Sandhya Iyer from The HR Dept in Maidstone, Sevenoaks, Tonbridge and Tunbridge Wells, puts forward the case for the role of good quality HR advice in modern British businesses.
Sandhya begins by saying, “I won’t dwell on the sweeping negative generalisations that some newspaper opinion pieces have expressed, which are quite ideological in their nature. I put it positively: quite simply, good HR advice is good for business”.
As in any profession there will be different approaches and, just as in any profession, you need to find advisers who suit your vision.
At The HR Dept, we put your business first, and one of our mantras is ‘We tell you what you can do, not what you can’t’. This eschews the constrictive approach that can give HR a bad name. It means we look for positive solutions to help you meet your goals whilst staying legally compliant.
This could be helping terminate the contract of a troublesome employee, who thinks that employment law protects them when they take liberties. It could be helping you navigate difficult conversations during times of adversity, or leading you safely through any number of tricky situations. These are reactive scenarios, but good HR looks ahead and helps you create the right conditions for your team to thrive in their roles as they work towards your business goals.
For instance, widening the talent pool from which you can recruit, by coaching you in inclusion and diversity; introducing the latest management techniques and processes to raise productivity and maintain a happy workforce; and cutting costs by developing remuneration packages, which do not rely on ever larger salaries, but instead tap into other things which staff value.
Then there is the lurking danger of tribunal courts. When an employer falls foul of employment law, they are at risk of having to make a substantial pay-out after a tribunal claim.

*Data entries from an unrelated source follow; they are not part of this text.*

At the r2SCAN level, MgCdSiGeO6 in R3, No. 146 shows a heat of formation of -2.2 eV atom⁻¹.

At the PBE level, WC-type NbN in P-6m2 (+1% biaxial strain in the (0001) plane, other dimensions held) shows a mean nearest-neighbour distance of 2.248 Å, a minimum first-shell coordination distance d_min of Nb of 2.248 Å and a maximum distance from Nb to its first-shell neighbors of 2.248 Å.

According to PBE+SOC, a two-dimensional (2D) nanosheet of MoReS4 (in-plane εxx = εyy = +2%) has a work function Φ of 4.5 eV.

According to r2SCAN, IrSi in P213 has a bulk modulus K of 270 GPa.

According to PBEsol, InGa2As2Sb in Imm2 has a bulk modulus K of 57 GPa.

According to PBE, In4PAs3 in Cmm2 (+1.2% biaxial strain in the (100) plane) has a ΔE vs. the undeformed cell of 2.370 meV/atom and a mean biaxial stress (tension positive) of 1.138 GPa.

At the r2SCAN level, TaW2N3 in R32 (+1% biaxial strain in the (0001) plane) shows an atomic volume of 11 Å^3/atom.

According to GFN1-xTB (tight binding), TiMoS3Se in P3m1 (+0.75% biaxial strain in the (0001) plane) (remark: doubtful: it relaxed to a cell whose proportions differ from the given one's by over 8%) has a calculated bandgap energy of 0.0 eV.

According to PET-MAD-S 1.6 (machine-learned potential), cubic perovskite cesium magnesium fluoride has an atomic volume of 15 Å^3/atom.

According to r2SCAN, LaYGa2O6 in I-42m has a heat of formation of -2.9 eV atom⁻¹.

According to PBE, orthorhombic tridymite (silica) in C222_1, No. 20 (+0.75% [100] uniaxial strain) has a maximum distance from Si to its first-shell neighbors of 1.627 Å and an average lateral strain of 0.103 %.

According to RPBE, Li2BiAsF12 in P-1 has an atomic volume of 14 Å^3/atom.

At the MACE-MPA-0+D3(BJ) (machine-learned potential) level, a two-dimensional (2D) nanosheet of indium monoselenide shows a mean in-plane stiffness (2D Young's modulus) of 50.34 N/m.

At the SevenNet-0 (machine-learned potential) level, La3LuO6 in R-3, No. 148 shows a Hill-averaged shear modulus GH of 41.27 GPa, a Young's modulus (Voigt–Reuss–Hill average) of 110.8 GPa, an elastic constant C11 of 190.8 GPa, an elastic constant C12 of 85.83 GPa, an elastic constant C13 of 94.03 GPa and an elastic constant C33 of 139.0 GPa.

At the PBEsol level, CsCl-type RuSi in Pm-3m (+3% biaxial strain in the (110) plane) (remark: without LO-TO splitting) shows a highest optical phonon frequency at Γ of 275 cm-1.

According to optB88-vdW, Mg2OsH6 in Fm-3m, No. 225 (ε_biax = +2% in the (111) plane) has a softest optical mode frequency at q = 0 (negative if unstable) of -206.4 cm-1.

According to PBEsol, LiScF4 in R-3m (+1.5% shear strain between [0001] and [1-100]) (remark: doubtful) has a hole effective mass (harmonic mean over directions) of 2.330 m0.

At the MACE-MPA-0+D3(BJ) (machine-learned potential) level, MoSSe in P6_3mc, No. 186 shows an elastic constant C44 of 12.43 GPa and a Voigt-Reuss-Hill Poisson ratio ν_VRH of 0.264.

At the PBEsol level, cubic barium titanate in Pm-3m, No. 221 (ε_biax = +2% in the (001) plane, all other strains zero) shows a calculated minimum direct energy gap of 1.761 eV. When unstrained BaTiO3 (Pm-3m) is measured, the band gap is 3.41 eV (thermal gap from high-temperature equilibrium conductivity (above 600 C), conductivity minimum vs PO2).

According to rVV10, ScGe2SbS5 in P3m1 has a heat of formation of -0.8 eV atom⁻¹.

At the LDA level, HfVNb2N4 in P2/m, No. 10 (ε_biax = +0.8% in the (100) plane) shows a maximum distance from Hf to its first-shell neighbors of 2.167 Å and an out-of-plane strain normal to (100) of -0.838 %.

According to PBE, chalcopyrite magnesium silicon nitride in I-42d, No. 122 has a lattice parameter along the a axis of 4.628 Å, a c-axis length of 8.082 Å, a density of 3.085 g/cm3, a mean nearest-neighbour distance of 1.850 Å, a minimum first-shell coordination distance d_min of N of 1.764 Å and a maximum distance from N to its first-shell neighbors of 1.764 Å. Experimentally, MgSiN2 (Pna21) has a density of 3.12 g/cm³ (X-ray density, X-ray powder diffraction).

According to PBE, GaAlSeO6 in P-42_1m, No. 113 has an atomic volume of 10 Å^3/atom.

At the PBE level, HgB2TiO6 in R-3, No. 148 (ε_biax = -1.5% in the (0001) plane) shows a ΔE vs. the undeformed cell of 4.072 meV/atom and a mean biaxial stress (tension positive) of -3.950 GPa.

According to LDA, ordered InP0.5As0.5 in P-4m2, No. 115 (-1% [001] uniaxial strain) has an atomic volume of 26 Å^3/atom.

According to r²SCAN+rVV10, BaAl2HfO6 in P4/mmm, No. 123 has an electron effective mass of 0.57 m0.

At the PBEsol level, Cd6As3Bi in R-3m, No. 166 shows a density of 7.128 g/cm3, a mean nearest-neighbour distance of 2.746 Å, a lattice parameter along the a axis of 9.672 Å, a c-axis length of 9.560 Å and a Bi-site bond length averaged over the 6 nearest neighbours of 3.071 Å.

At the GW (G0W0@PBE) level, cubic potassium bismuthide in Fm-3m, No. 225 shows a calculated minimum direct energy gap of 0.675 eV.

At the r2SCAN level, TiRuIrAl in P4mm, No. 99 (+3% uniaxial deformation along [001], cell otherwise fixed) shows a uniaxial stress (+ tensile, − compressive) of 12.01 GPa.

At the PBEsol level, ordered Si2.5Ge0.5N4 in Cc, No. 9 (+6.75% [001]/[010] shear strain) shows a mean nearest-neighbour distance of 1.743 Å, a minimum first-shell coordination distance d_min of Si of 1.714 Å and a maximum distance from Si to its first-shell neighbors of 1.775 Å.

According to MACE-MPA-0 (machine-learned potential), CaZnSeTe in P3m1, No. 156 has an atomic volume of 33 Å^3/atom.

According to r2SCAN, HfZr2GeO8 in Amm2, No. 38 has a density of 7.083 g/cm3, a mean nearest-neighbour distance of 1.957 Å, a lattice parameter along the a axis of 3.581 Å, a b of 6.885 Å, a c-axis length of 10.68 Å and a Ge-site bond length averaged over the 4 nearest neighbours of 1.894 Å.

In the year to 2020, for example, the average award for unfair dismissal was £10,812 and the highest was £118,842. For sex discrimination the average was £17,420 and the highest £73,619. The risk is not only financial: reputational damage can hurt you just as much.
In that year there were more than 100,000 tribunal applications lodged – that’s more than 275 a day. So the risk is very real. Good HR practices are the front line of defence against this risk.
In fact, so confident are we in the advice we provide, that we are able to offer an insurance-backed guarantee to our advice line customers who follow our advice from the outset. They are shielded from legal costs and awards, should a claim be made against them at tribunal. Now that’s advice worth having in your business.